Maker fees are paid when you add liquidity to our order book by placing a limit order below the ticker price for buy, and above the ticker price for sell. The "makers" are making liquidity by placing orders that are available to satisfy later market orders.
Taker fees are paid when you remove liquidity from our order book by placing any order that is executed against an order on the order book. The "takers" are removing liquidity by reducing the number of orders on the book that can match against any subsequent orders.

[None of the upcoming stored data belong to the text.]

Relaxed crystal structures

Sr3Al2O6 (P21), relaxed in HSE06:
{"group": "P2_1", "cell": {"a": 6.431, "b": 5.051, "c": 10.71, "beta": 96.53}, "sites": [["Al", "2a", 0.1508, 0.563, 0.029], ["Al", "2a", 0.6353, 0.537, 0.4673], ["O", "2a", 0.2607, 0.4923, 0.1839], ["O", "2a", 0.3564, 0.5216, 0.931], ["O", "2a", 0.8514, 0.5023, 0.5828], ["O", "2a", 0.7007, 0.4358, 0.3232], ["O", "2a", 0.0865, 0.9042, 0.0258], ["O", "2a", 0.5765, 0.8799, 0.4719], ["Sr", "2a", 0.4052, 0.0467, 0.2493], ["Sr", "2a", 0.3537, 0.0321, 0.8912], ["Sr", "2a", 0.9188, 0.004, 0.6136]]}

RuAs2 (Pnnm), relaxed in HSE06:
{"group": "Pnnm", "cell": {"a": 5.408, "b": 6.177, "c": 2.967}, "sites": [["Ru", "2a", 0, 0, 0], ["As", "4g", 0.1704, 0.3669, 0]]}

Ag2HgO2 (P43212), relaxed in HSEsol:
{"group": "P4_32_12", "cell": {"a": 6.191, "c": 8.294}, "sites": [["Ag", "8b", 0.0026, 0.2464, 0.1232], ["Hg", "4a", 0.7819, 0.7819, 0], ["O", "8b", 0.1318, 0.2532, 0.7326]]}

Maker and taker fees depends whether you are increasing or decreasing the size of the order book. A maker is the one who provides liquidity to the market. In other words, maker is the one who places limit orders on the order books. Without limit orders sitting on the books, the price of coins would fluctuate as the exchange tried to match buy market orders and sell market orders. On the flip side, “takers” take liquidity. That is, they place market orders to immediately buy/sell orders sitting on the books.
If you buy or sell using a market order, you will pay the taker fee because a market order immediately removes liquidity from the order book.
If you place a limit buy below the current market price, or a limit sell above the current market price, then you will pay the maker fee if the market moves into your limit order because you added liquidity to the order book, while other traders took your offer from the order book.
For clarification please take a look at the below example.
Example:
Assume Bob sells 1 BTC at $2000 and Charles sells 1 BTC at $1995. If you add a buy order at $2000 for 2 BTC, you will be match the offers of Bob and Charles. You're a taker. If you add a buy order at $1900 for 2 BTC, your order won't be matched and you're a maker.